What needs to be done: Wherever the word "highest" occurs in the listing, copy the whole line.

Records:
---*---

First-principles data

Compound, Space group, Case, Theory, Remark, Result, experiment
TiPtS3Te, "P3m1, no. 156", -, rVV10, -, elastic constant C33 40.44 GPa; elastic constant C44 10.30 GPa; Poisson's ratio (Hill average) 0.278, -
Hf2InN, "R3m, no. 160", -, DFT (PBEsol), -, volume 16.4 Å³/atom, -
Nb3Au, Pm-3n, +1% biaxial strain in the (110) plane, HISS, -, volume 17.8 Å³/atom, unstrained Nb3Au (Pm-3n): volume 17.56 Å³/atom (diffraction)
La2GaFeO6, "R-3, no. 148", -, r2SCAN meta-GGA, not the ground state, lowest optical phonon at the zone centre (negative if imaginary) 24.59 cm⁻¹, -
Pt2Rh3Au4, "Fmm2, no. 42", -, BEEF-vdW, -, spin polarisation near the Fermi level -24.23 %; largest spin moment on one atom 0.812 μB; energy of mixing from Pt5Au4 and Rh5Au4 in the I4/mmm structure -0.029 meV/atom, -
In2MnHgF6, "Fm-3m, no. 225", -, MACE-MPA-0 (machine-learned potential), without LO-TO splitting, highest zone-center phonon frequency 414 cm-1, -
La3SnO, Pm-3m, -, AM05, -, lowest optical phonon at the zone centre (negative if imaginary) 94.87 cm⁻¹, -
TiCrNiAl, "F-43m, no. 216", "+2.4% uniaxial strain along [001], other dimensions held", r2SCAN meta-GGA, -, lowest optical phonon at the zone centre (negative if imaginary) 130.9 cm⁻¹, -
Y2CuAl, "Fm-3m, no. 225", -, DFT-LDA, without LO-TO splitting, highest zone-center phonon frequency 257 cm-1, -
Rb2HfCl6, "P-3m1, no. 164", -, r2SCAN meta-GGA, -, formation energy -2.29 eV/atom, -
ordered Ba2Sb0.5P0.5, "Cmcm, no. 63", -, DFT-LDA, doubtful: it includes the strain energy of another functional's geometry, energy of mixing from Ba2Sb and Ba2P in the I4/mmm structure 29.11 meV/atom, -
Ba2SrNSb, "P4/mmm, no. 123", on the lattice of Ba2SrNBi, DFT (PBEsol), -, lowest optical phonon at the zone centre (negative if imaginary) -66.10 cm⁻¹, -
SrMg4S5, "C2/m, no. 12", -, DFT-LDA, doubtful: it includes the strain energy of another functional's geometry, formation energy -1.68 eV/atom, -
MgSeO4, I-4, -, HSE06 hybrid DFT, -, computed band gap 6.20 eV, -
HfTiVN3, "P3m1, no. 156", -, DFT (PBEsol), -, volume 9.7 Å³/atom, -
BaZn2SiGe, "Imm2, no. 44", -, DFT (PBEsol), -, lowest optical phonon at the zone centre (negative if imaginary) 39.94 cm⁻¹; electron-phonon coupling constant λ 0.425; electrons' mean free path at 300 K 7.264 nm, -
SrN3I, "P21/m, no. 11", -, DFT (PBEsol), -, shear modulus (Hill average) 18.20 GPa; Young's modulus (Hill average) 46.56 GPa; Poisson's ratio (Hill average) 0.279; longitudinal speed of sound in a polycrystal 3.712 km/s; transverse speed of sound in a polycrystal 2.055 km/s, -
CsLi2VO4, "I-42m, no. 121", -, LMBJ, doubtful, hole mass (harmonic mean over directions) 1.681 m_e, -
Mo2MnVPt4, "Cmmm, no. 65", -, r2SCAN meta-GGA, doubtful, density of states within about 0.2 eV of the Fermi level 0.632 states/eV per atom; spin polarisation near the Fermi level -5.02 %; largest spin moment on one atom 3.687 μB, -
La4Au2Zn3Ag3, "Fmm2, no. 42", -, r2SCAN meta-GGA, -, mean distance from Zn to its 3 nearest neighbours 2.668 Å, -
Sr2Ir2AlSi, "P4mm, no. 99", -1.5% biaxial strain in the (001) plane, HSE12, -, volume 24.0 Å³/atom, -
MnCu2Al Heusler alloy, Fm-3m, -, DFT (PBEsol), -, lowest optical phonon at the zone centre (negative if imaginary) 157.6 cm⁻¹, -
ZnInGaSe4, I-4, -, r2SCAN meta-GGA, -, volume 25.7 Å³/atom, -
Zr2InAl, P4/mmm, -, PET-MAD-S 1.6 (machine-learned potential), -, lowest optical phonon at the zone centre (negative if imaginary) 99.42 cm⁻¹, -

---*---

Task answer:
In2MnHgF6, "Fm-3m, no. 225", -, MACE-MPA-0 (machine-learned potential), without LO-TO splitting, highest zone-center phonon frequency 414 cm-1, -
Y2CuAl, "Fm-3m, no. 225", -, DFT-LDA, without LO-TO splitting, highest zone-center phonon frequency 257 cm-1, -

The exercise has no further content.